With the exception of Garrick’s couplet, and the fragment of Whitefoord referred to at p. 234, none of the original epitaphs upon which Goldsmith was invited to ‘retaliate’ have survived. But the unexpected ability of the retort seems to have prompted a number of ex post facto performances, some of which the writers would probably have been glad to pass off as their first essays. Garrick, for example, produced three short pieces, one of which (‘Here, Hermes! says Jove, who with nectar was mellow’) hits off many of Goldsmith’s contradictions and foibles with considerable skill (v. Davies’s Garrick, 2nd ed., 1780, ii. 157). Cumberland (v. Gent. Mag., Aug. 1778, p. 384) parodied the poorest part of Retaliation, the comparison of the guests to dishes, by likening them to liquors, and Dean Barnard in return rhymed upon Cumberland. He wrote also an apology for his first attack, which is said to have been very severe, and conjured the poet to set his wit at Garrick, who, having fired his first shot, was keeping out of the way:—
On him let all thy vengeance fall;
On me you but misplace it:
Remember how he called thee Poll—
But, ah! he dares not face it.
For these, and other forgotten pieces arising out of Retaliation, Garrick had apparently prepared the above-mentioned introduction. It may be added that the statement, prefixed to the first edition, that Retaliation, as we now have it, was produced at the ‘next meeting’ of the Club, is manifestly incorrect. It was composed and circulated in detached fragments, and Goldsmith was still working at it when he was seized with his last illness.
[Of old, when Scarron, etc.] Paul Scarron (1610–60), the author inter alia of the Roman Comique, 1651–7, upon a translation of which Goldsmith was occupied during the last months of his life.
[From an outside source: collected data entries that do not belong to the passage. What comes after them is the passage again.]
O 3.698 1.77 20.754
O 7.167 10.288 21.085
O 0.302 4.965 21.155
O 1.96 10.789 21.195
O 8.443 5.179 21.283
O 9.575 2.552 21.373
O 5.495 6.691 21.465
Hf 5.625 0.848 21.566
Hf 0.871 9.148 21.726
Hf 9.902 6.576 21.835
Hf 7.466 3.55 21.864
O 1.094 2.511 21.989
O 3.196 4.753 21.954
O 7.799 7.631 22.004
O 2.784 8.106 21.988
O 5.371 2.926 22.149
O 9.314 0.174 22.397
O 10.024 8.571 22.617
O 4.252 10.979 22.737
Hf 2.455 1.103 22.834
Hf 8.054 9.597 22.884
Hf 1.319 4.48 23.002
O 0.693 6.522 23.146
O 6.463 4.84 23.203
Hf 10.22 1.832 23.321
Hf 6.453 6.861 23.362
O 6.777 0.393 23.537
O 8.208 2.847 23.56
Hf 4.441 4.428 23.595
O 6.167 8.889 23.645
O 0.798 0.639 23.826
O 2.99 2.855 23.809
O 1.183 9.087 23.795
O 9.269 6.311 23.887
O 4.531 6.481 23.883
O 10.767 3.709 24.013
Hf 2.628 7.353 23.959
O 2.495 5.261 24.5
Hf 5.021 10.344 24.534
Hf 10.485 7.912 24.657
O 8.604 9.05 24.788
O 3.12 0.452 24.875
O 3.538 8.926 24.925
O 9.344 1.187 25.063
Hf 7.407 1.812 25.113
In 9.407 4.8 25.351
O 6.896 6.588 25.382
O 4.988 3.872 25.479
O 5.467 1.141 25.613
O 1.296 7.412 25.58
Hf 1.78 10.097 25.563
In 3.529 2.262 25.873
O 10.872 9.512 26.221

A periodic cell (H2Hf40In52O157, charge +2), relaxed in r2SCAN:
251
Lattice="11 0 0 0 11 0 0 0 26.2338" pbc="T T T"
O 9.53 7.141 0.221
Hf 7.716 8.157 0.176
O 5.857 9.472 0.209
Hf 5.641 5.456 0.31
O 0.007 4.6 0.423
In 1.853 5.696 0.48
O 3.949 6.437 0.482
In 9.837 0.246 0.641
O 1.055 0.836 0.57
O 7.725 0.908 0.741
O 2.711 3.692 0.991
O 2.795 9.656 1.096
In 5.717 0.345 1.367
In 0.757 2.924 1.427
In 4.34 8.285 1.368
O 3.764 1.276 1.572
O 6.53 7.18 1.608
O 8.682 9.352 1.607
In 10.739 8.29 1.837
O 9.896 2.017 1.907
In 7.903 2.869 2.037
O 1.511 7.171 2.038
O 5.598 4.581 2.09
In 2.114 0.138 2.432
O 6.088 1.997 2.646
In 4.192 3.053 2.683
O 0.961 4.698 2.982
O 0.202 10.133 3.005
O 5.591 10.106 3.14
O 8.182 4.685 3.199
O 1.334 1.926 3.31
O 4.3 7.382 3.346
In 7.483 9.183 3.254
In 6.276 6.02 3.46
In 10.123 5.34 3.637
In 2.358 6.361 3.742
O 9.995 7.446 3.695
In 10.265 1.453 3.947
O 8.235 1.973 4.078
O 3.493 4.472 4.161
O 7.062 7.628 4.474
O 2.68 10.493 4.453
In 6.336 0.907 4.561
O 4.343 1.956 4.638
In 1.584 3.543 4.69
In 4.25 8.968 4.78
In 0.784 9.515 4.948
O 7.906 10.397 4.887
O 10.401 3.416 4.957
O 2.236 7.972 5.201
In 8.135 3.713 5.299
O 6.312 5.041 5.404
In 8.858 7.543 5.553
O 10.738 0.424 5.687
O 1.321 5.514 5.658
In 4.769 3.647 5.821
O 9.207 5.53 5.762
In 3.246 0.777 6.081
O 5.12 10.576 6.054
O 6.694 2.413 6.207
O 10.343 8.823 6.425
O 1.903 2.481 6.462
O 4.59 7.813 6.606
In 9.003 10.551 6.609
In 10.769 4.799 6.949
In 2.638 6.697 6.942
In 5.966 6.248 7.207
O 7.587 7.843 7.197
O 4.093 5.097 7.25
In 0.352 1.535 7.525
O 4.251 2.199 7.506
O 1.887 10.73 7.556
In 5.794 9.266 7.735
O 9.888 3.072 7.81
In 6.133 1.416 7.933
O 7.455 10.748 8.053
O 1.424 4.832 8.331
O 10.17 0.02 8.417
In 0.344 9.219 8.378
In 2.99 3.545 8.494
O 1.566 7.585 8.507
O 7.23 5.084 8.611
O 9.861 5.831 8.762
O 4.792 10.793 8.918
In 8.187 7.141 9.113
O 5.918 7.608 9.08
In 2.798 0.21 9.404
O 1.58 1.982 9.364
In 9.091 3.916 9.562
O 9.66 8.713 9.678
O 6.53 2.197 9.833
In 0.699 6.08 9.76
In 8.664 10.749 9.948
O 4.048 4.182 10.14
In 6.072 4.299 10.151
O 1.41 9.844 10.484
O 9.399 1.856 10.679
In 5.576 0.536 10.812
O 6.774 9.846 10.852
H 0.83 10.478 10.936
In 0.476 2.474 11.083
O 10.727 4.444 11.131
In 5.66 7.909 11.121
O 7.932 7.248 11.217
O 3.577 0.708 11.31
O 7.924 4.236 11.348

It was published by Griffin in 1776.
[Each guest brought his dish.] ‘Chez Scarron,’—says his editor, M. Charles Baumet, when speaking of the poet’s entertainments,—‘venait d’ailleurs l’élite des dames, des courtisans & des hommes de lettres. On y dinait joyeusement. Chacun apportait son plat.’ (Œuvres de Scarron, 1877, i. viii.) Scarron’s company must have been as brilliant as Goldsmith’s. Villarceaux, Vivonne, the Maréchal d’Albret, figured in his list of courtiers; while for ladies he had Mesdames Deshoulières, de Scudéry, de la Sablière, and de Sévigné, to say nothing of Ninon de Lenclos and Marion Delorme. (Cf. also Guizot, Corneille et son Temps, 1862, 429–30.)
[If our landlord.] The ‘explanatory note’ to the second edition says—‘The master of the St. James’s coffee-house, where the Doctor, and the friends he has characterized in this Poem, held an occasional club.’ This, it should be stated, was not the famous ‘Literary Club,’ which met at the Turk’s Head Tavern in Gerrard Street. The St. James’s Coffee-house, as familiar to Swift and Addison at the beginning, as it was to Goldsmith and his friends at the end of the eighteenth century, was the last house but one on the south-west corner of St. James’s Street. It now no longer exists. Cradock (Memoirs, 1826, i. 228–30) speaks of dining at the bottom of St. James’s Street with Goldsmith, Percy, the two Burkes (v. infra), Johnson, Garrick, Dean Barnard, and others. ‘We sat very late;’ he adds in conclusion, ‘and the conversation that at last ensued, was the direct cause of my friend Goldsmith’s poem, called “Retaliation.”’
[Our Dean.] Dr. Thomas Barnard, an Irishman, at this time Dean of Derry. He died at Wimbledon in 1806. It was Dr. Barnard who, in reply to a rude sally of Johnson, wrote the charming verses on improvement after the age of forty-five, which end—
If I have thoughts, and can’t express them,
Gibbon shall teach me how to dress them,
In terms select and terse;
Jones teach me modesty and Greek,
Smith how to think, Burke how to speak,
And Beauclerk to converse.
Let Johnson teach me how to place
In fairest light, each borrow’d grace,
From him I’ll learn to write;
Copy his clear, familiar style,
And from the roughness of his file
Grow like himself—polite.
(Northcote’s Life of Reynolds, 2nd ed., 1819, i. 221.) According to Cumberland (Memoirs, 1807, i. 370), ‘The dean also gave him [Goldsmith] an epitaph, and Sir Joshua illuminated the dean’s verses with a sketch of his bust in pen and ink inimitably caricatured.’ What would collectors give for that sketch and epitaph! Unfortunately in Cumberland’s septuagenarian recollections the ‘truth severe’ is mingled with an unusual amount of ‘fairy fiction.’ However Sir Joshua did draw caricatures, for a number of them were exhibited at the Grosvenor Gallery (by the Duke of Devonshire) in the winter of 1883–4.
[Our Burke.] The Right Hon. Edmund Burke, 1729–97.